The statement came just days before the meeting of NATO defence ministers, where the US would present its plan for the future of Afghanistan. NATO officials earlier indicated that it was unlikely the foreign forces would leave Afghanistan by May 1, deadline set in the Doha agreement for the withdrawal of all international forces.

The Afghan peace deal is such an agreement that the Biden White House wants to take another look at. Signed a year ago, it set out a US troop withdrawal in 14 months if the Taliban upheld its promises. Although there had been some initial reduction in violence with the Taliban not attacking international forces, it continued targeting the Afghan government.

More recently, especially after the change in the White House, violent attacks and targeted killings have increased. With only a few weeks to go before the USA has to begin ending its 20-year military deployment in Afghanistan, it seems unlikely that it will completely pull out at a time when the security situation is so volatile. The Taliban are understandably furious over the Biden Administration signaling a revision in the agreed upon withdrawal schedule, with veteran leader Gulbuddin Hekmatyar going as far as to warn that the presidential palace would be surrounded if the deal is violated and their demands are not met.

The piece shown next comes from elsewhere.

Q: What does ML-r2SCAN+rVV10 give for MAX-phase Ti2GaN(0001) on hexagonal Pd2Si(10-10) (remark: this method failed a lab check)?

The peace deal, by and large, remains acceptable to all parties to the Afghan conflict. The US should work with Nato to offer the right amount of carrots so that the Taliban accept some form of an extension. We all know that the stick alone has failed to yield results.At the same time, while the US and Nato claim the uptick in violence is the reason they will have to extend their stay, we cannot ignore the fact that it takes two to tango. In this case, the government in Kabul, at the bare minimum, must share blame for the violence. Keep in mind that they are the ones that refused to come to the table when Trump told them to, which led to continuing military exchanges with the Taliban.

It is clear that the Biden Administration has no good option with regards to Afghanistan. It would do nothing but further complicate the Afghan issue and US will have to pay a heavy price for it.